20120110 - Single Pass SRAA

Here is a better description of a possible single geometry pass SRAA. I'm using OpenGL in this example because that is what I work in most often,

Use "layout(early_fragment_tests)". Described in GL_EXT_shader_image_load_store,

"When early per-fragment operations are enabled, the depth bounds test, stencil test, depth buffer test, and occlusion query sample counting operations are performed prior to fragment shader execution, and the stencil buffer, depth buffer, and occlusion query sample counts will be updated accordingly. When early per-fragment operations are enabled, these operations will not be performed again after fragment shader execution."

The render pass will be writing Z as standard and writing out the lower 8-bits of gl_PrimitiveID into an MSAA render target.

The render pass will fetch the coverage mask, gl_SampleMaskIn[], and check if the shaded fragment covers the sample associated with the non-MSAA g-buffer. If the sample is not covered, the shader exits here.

I do not remember off-hand if the gl_SampleMaskIn[] has pre or post-z test coverage when "early_fragment_tests" is enabled (this is not strictly defined in the GL specs). If coverage is post-z test, then all is good, if it is pre-z test, then there is the possibility that the fragment shader will be executed even if the associated "non-MSAA sample" is occluded. But at least in this state one of the samples in the pixel is non-occluded. Can attempt to correct for this case later by storing the associated lower 8-bits of the gl_PrimitiveID in the g-buffer also.

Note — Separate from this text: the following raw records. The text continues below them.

Estimates, from a fitted model

ML-estimated Debye temperature [K]:
Pt4Si3B2 300
ZrGe3Ni 370
LuNi4P1.75As0.25 400
LiNi2S2 330
Sr2Li2Al10H2O19 620
AlSiMo 590
Bi2Li 130
Si3Se5 170
Zr3AlClO 360
BaCa2InAs3 240
Fe(PS2)2 280
NaAl2Rh 370
KIn 160
RbMg4Sb3 210
Ho0.7La0.3S2Tl0.4 220
LaNi2Ge0.2P1.8 410
WY 220
Hf4FeCu2Ni3N2 340
TbMgIn (P-62m, No. 189) 290
YbCu2Fe2 270
Ba2Gd2GeO7 360
RuMgAs 340
LaPd2 220
F 160
SmCdCu4 280
MgPd1.25Sb0.94Al0.06 260
Ir2Hf0.77Ti0.23 300
Hf5Ga2.11Sn0.89 270
AlCo2Ir 360
TiNb2Se 350
LuNi4As12 340
In0.88Fe0.12Sb 200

Output of a DFT surrogate for known or invented materials:

YZnO2F (space group #160), (11-20) slab, from the bulk band edges; ML-HSE06; IP: 6.4 eV
Y2LaHfP4 (space group #10); ML-r2SCAN; enthalpy of formation: -1.7 eV per atom
In0.3125Al0.1875Ga0.5As0.625P0.375/CdMgTe (Cd fraction 0.4375) heterostructure, strained to InP (110); ML-HSE06 + spin-orbit coupling (remark: this method failed a lab check); conduction-band edge of the second layer above that of the first layer: 0.6 eV
Na3TaF8 (space group #15); ML-r2SCAN; static dielectric constant ε0: 7
amorphous Si67B33 at 1.868 g/cm³; ML-r²SCAN+rVV10 (remark: a learned potential made the glass); Young's modulus (Y): 89 GPa
Ba4GeSe2 (space group #122), Ba/Se site exchange, charge: 0; ML-r2SCAN; close anti-site pair energy: 5.3 eV
C6H14N8O2 (space group #62); ML-r2SCAN; isotropic average of the lattice thermal conductivity tensor at 300 K without isotopic disorder (phonon Boltzmann equation, r2SCAN meta-GGA): 2.2 W m-1 K-1
glassy gallium silicon tungsten oxide (Ga0.65Si0.21W0.14O1.815); ML-r²SCAN with HSE06's shift (remark: a learned potential made the glass; this method failed a lab check); estimated Eg (Tauc): 4.4 eV
Ti3Cu4Ag2S9 (space group #14); ML-HSE06 with spin-orbit coupling where it matters, over all directions; conduction-band effective mass: 1.8 m_e
NaH2PO4·H2O (space group #33); ML-r²SCAN+rVV10; estimated bandgap energy: 6.1 eV
FeRh (111) [Pm-3m]/C (111) [Fd-3m]; ML-r²SCAN+rVV10 with HSE06 band edges (remark: this method failed a lab check); Schottky barrier Φn: 4.2 eV
Al3VO6 (space group #148), (001) slab; ML-r²SCAN+U; IP: 4.8 eV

1. Sc4As3S (I-42m), (114) surface: ML-r2SCAN+rVV10 surface energy per unit area 0.92 J m⁻²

Output of a DFT surrogate for known or invented materials:

Crystal & Space group & Method & Predicted energy band gap [eV] \\
\hline
orthorhombic Sr₃RuN₄Se & Pnma, No. 62 & ML-r2SCAN & 0.86 \\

* orthorhombic strontium magnesium oxide (Sr3MgO4) (Pmmm): ML-DFT-HSE06 high-frequency dielectric constant 3.40
* P41212 SiO2(100) on Pm-3m LaAlO3(110): ML-r2SCAN+rVV10 with HSE06 band edges valence band offset (SiO2 relative to LaAlO3) -1.44 eV
* orthorhombic Ga4SiC4 (Pnma): ML-r2SCAN+rVV10 bulk modulus B_0 171 GPa
* Cs2K2SeO5 (P21): ML-DFT-r2SCAN (remark: without LO-TO splitting) highest-frequency Γ mode without LO–TO splitting 771 1/cm
* Be dissolved in Cu at 800 K: ML-DFT-r2SCAN GB segregation free energy -0.40 eV
* monoclinic copper hafnium oxide (CuHf2O5) (P21), Cu self-interstitial: ML-r2SCAN with HSE06 band edges (remark: further charges may be stable) trap level E_t − E_v (+1/0) 2.76 eV
* ML PbI2 contacted by Ta2Se: ML-r2SCAN+rVV10 work of separation without relaxation 0.22 J m-2
* amorphous As9Te61Se30: ML-r2SCAN+rVV10 (remark: a learned potential made the glass) Young's modulus E 17.6 GPa
* orthorhombic thallium niobium oxide (Tl3NbO4) (Imm2): ML-DFT-r2SCAN static k value 16.3
* MgVIn4Ga4F30 (P-1): ML-DFT-HSE06 estimated energy gap 3.57 eV
* Fd-3m Si(110) on R-3m RbYS2(11-20): ML-r2SCAN+rVV10 with HSE06 band edges valence band offset (Si relative to RbYS2) 1.99 eV
* Au(001)/Mg2SiO4(100): ML-r2SCAN+rVV10 with HSE06 band edges n-type SBH 4.21 eV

Neural-network predictions for possibly hypothetical materials (not simulated directly):

Calculations on monolayer MoSSe (S side down) on a Td-MoTe2 electrode with ML-r2SCAN+rVV10 with HSE06 band edges (remark: this method failed a lab check) yield an electron barrier of 0.4 eV.

With ML-r2SCAN+rVV10 with HSE06 band edges, we obtain for monolayer MoS2 on Ta(111) (remark: this method failed a lab check) an electron barrier of 0.7 eV.

With ML-r2SCAN+rVV10 with HSE06 band edges, we obtain for monolayer BiOI on a CoSi2 (111) electrode (remark: this method failed a lab check) an electron barrier of 0.1 eV.

With ML-r2SCAN+rVV10 with HSE06 band edges, we obtain for monolayer Sb2Te3 on a Hf (10-10) electrode (remark: this method failed a lab check) an electron barrier of 0.0 eV.

With ML-r2SCAN+rVV10 with HSE06 band edges, we obtain for monolayer PtTe2 on NbC(100) (remark: this method failed a lab check) an electron barrier of 0.5 eV.

With ML-r2SCAN+rVV10 with HSE06 band edges, we obtain for monolayer α-In2Se3 (octahedral In down) on Cd(0001) (remark: this method failed a lab check) an electron barrier of -0.6 eV.

Calculations on monolayer MoTe2 on NbS2 with ML-r2SCAN+rVV10 with HSE06 band edges (remark: this method failed a lab check) yield an electron barrier of 1.4 eV.

With ML-r2SCAN+rVV10 with HSE06 band edges, we obtain for monolayer phosphorene on a TaSe2 electrode (remark: this method failed a lab check) an electron barrier of 1.3 eV.

With ML-r2SCAN+rVV10 with HSE06 band edges, we obtain for monolayer Bi2Te3 on a Cd (10-10) electrode (remark: this method failed a lab check) an electron barrier of -0.7 eV.

Calculations on monolayer HfS2 on a Mo (110) electrode with ML-r2SCAN+rVV10 with HSE06 band edges (remark: this method failed a lab check) yield an electron barrier of 0.4 eV.

With ML-r2SCAN+rVV10 with HSE06 band edges, we obtain for monolayer PdS2 on Cu(110) (remark: this method failed a lab check) an electron barrier of 0.6 eV.

With ML-r2SCAN+rVV10 with HSE06 band edges, we obtain for monolayer HfS2 on Pb(111) (remark: this method failed a lab check) an electron barrier of 0.3 eV.

Calculations on monolayer WSe2 on a NiAl (110) electrode with ML-r2SCAN+rVV10 with HSE06 band edges (remark: this method failed a lab check) yield an electron barrier of 0.7 eV.

Calculations on monolayer ZrS2 on a Mo (111) electrode with ML-r2SCAN+rVV10 with HSE06 band edges (remark: this method failed a lab check) yield an electron barrier of 0.5 eV.

Calculations on monolayer BiOI on a 1T-TaS2 electrode with ML-r2SCAN+rVV10 with HSE06 band edges (remark: this method failed a lab check) yield an electron barrier of 0.4 eV.

With ML-r2SCAN+rVV10 with HSE06 band edges, we obtain for monolayer PtTe2 on a ZrSiS electrode (remark: this method failed a lab check) an electron barrier of 0.8 eV.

ML estimates (not simulated directly):

1. TeCl in P3̄m1, (101̄1) surface: ML-r2SCAN+D4 valence band maximum below the vacuum level 6.32 eV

In₀.₂₅Ga₀.₇₅As₀.₂₅Sb₀.₇₅/In₀.₁₂₅Ga₀.₈₇₅As₀.₁₂₅Sb₀.₈₇₅ heterojunction on a (001) InP substrate by ML-HSE06 with spin–orbit coupling (remark: this method failed a lab check) => electron barrier from the first layer into the second 0.17 eV
Ge₀.₄₃₇₅Si₀.₅₆₂₅/AlP₀.₆₈₇₅As₀.₃₁₂₅ heterojunction on a (110) Si₀.₅₆₂₅Ge₀.₄₃₇₅ substrate by ML-HSE06 with spin–orbit coupling (remark: this method failed a lab check) => electron barrier from the first layer into the second -0.11 eV
AlSb₀.₅As₀.₅/Al₀.₉₃₇₅Ga₀.₀₆₂₅As₀.₈₇₅P₀.₁₂₅ heterojunction on a (110) InP substrate by ML-HSE06 with spin–orbit coupling (remark: this method failed a lab check) => electron barrier from the first layer into the second -0.18 eV
Ge/Al₀.₄₃₇₅Ga₀.₅₆₂₅As₀.₅Sb₀.₅ heterojunction on a (001) GaAs substrate by ML-HSE06 with spin–orbit coupling (remark: this method failed a lab check) => electron barrier from the first layer into the second 0.20 eV
Zn₀.₈₇₅Cd₀.₁₂₅Se₀.₆₈₇₅Te₀.₃₁₂₅/Mg₀.₆₈₇₅Cd₀.₃₁₂₅S heterojunction on a (001) Cd₀.₃₁₂₅Mg₀.₆₈₇₅S substrate by ML-HSE06 with spin–orbit coupling (remark: this method failed a lab check) => electron barrier from the first layer into the second 0.07 eV
In₀.₃₇₅Al₀.₆₂₅As₀.₆₂₅P₀.₃₇₅/GaP₀.₀₆₂₅As₀.₉₃₇₅ heterojunction on a (001) Ge substrate by ML-HSE06 with spin–orbit coupling (remark: this method failed a lab check) => electron barrier from the first layer into the second -0.19 eV
In₀.₃₁₂₅Al₀.₆₈₇₅P₀.₈₇₅Sb₀.₁₂₅/GaAs heterojunction on a (001) AlAs₀.₁₂₅P₀.₈₇₅ substrate by ML-HSE06 with spin–orbit coupling (remark: this method failed a lab check) => electron barrier from the first layer into the second 0.36 eV
In0.25Ga0.75As/Zn0.5625Mg0.4375Te on InAs(110) by ML-HSE06 with spin–orbit coupling (remark: this method failed a lab check) => electron barrier from the first layer into the second 1.72 eV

Estimates, from a fitted model

For each compound: ML-estimated elastic constant C44 [gigapascals]; ML-estimated bulk modulus K [GPa]
BaCl1.8Br0.2 12.3 32.7
Nd0.9Y0.1 18.1 33.4
Al0.8Co5.92Fe0.4Nb0.88 122 199
Ni2Re4CdMgO18 33.4 68
Sn2La 33.3 55
trigonal Cr2NaRb3O8 (P-3m1, No. 164) 14.3 30.9
Tl3CaCl5 9.1 19.9
Si23N4 63 100
K3InBr6 6.6 13.5
FeCoRh 106 186
Zn3Al2C3O12 54 132
Co3Sb5.3Se1.7 62 100
Dy0.92Er0.08P 51 96
Mg0.08AlZn0.74GaFe0.18O4 105 198
Si2.9Ti0.1N4 111 236
Fe2AgTl3I8 7.7 16.5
ML-r2SCAN gives the AlLa3S6(111) surface (Ia-3) a surface energy per unit area of 0.39 J m-2. ML-r2SCAN predicts that largely disordered W3Ba deposited on a-Al2O3 (remark: a learned potential made the glass; this method failed a lab check) has a gate electrode EWF of 3.18 eV. ML-r2SCAN+rVV10 predicts that Li3ScF6 (R3) has a formation energy of -3.64 eV per atom. ML-r2SCAN gives Pd2RhSi4 (C2/m) a bulk modulus B of 159 GPa.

{"formula": "U3MnBi5", "sg": "P63/mcm", "xc": "ML-r²SCAN+rVV10", "mass density [g/cc]": 12.5}
{"formula": "CsDySe2", "sg": "P63/mmc", "xc": "ML-r²SCAN+rVV10", "mass density [g/cc]": 5.92}
{"formula": "CuAuInSiV4", "sg": "I-4", "xc": "ML-HSE06", "mass density [g/cc]": 8.37}
{"formula": "NdPtCo", "sg": "P63mc", "xc": "ML-r²SCAN", "mass density [g/cc]": 11.6}
{"formula": "GdYBi2Te6", "sg": "P-1", "xc": "ML-r²SCAN+D4", "mass density [g/cc]": 6.62}
{"formula": "CsB2AsS2", "sg": "P-6m2", "xc": "ML-r²SCAN+rVV10", "mass density [g/cc]": 3.49}
{"formula": "Ac(CN2)Cl", "sg": "P21/m", "xc": "ML-optB86b-vdW", "mass density [g/cc]": 5.80}
{"formula": "Sc8Ni3Ag", "sg": "P4/mmm", "xc": "ML-r²SCAN", "mass density [g/cc]": 4.56}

If the fragment shader does not early exit, then the fragment shader writes G-buffer output using image stores to a set of non-MSAA images (not using ROP).

In theory there is a possible ordering problem here, in that there is no ordering on image stores, but in practice this I'm guessing this isn't a problem on current hardware. Would have to test this to be sure. If it is a problem there are multiple work arounds....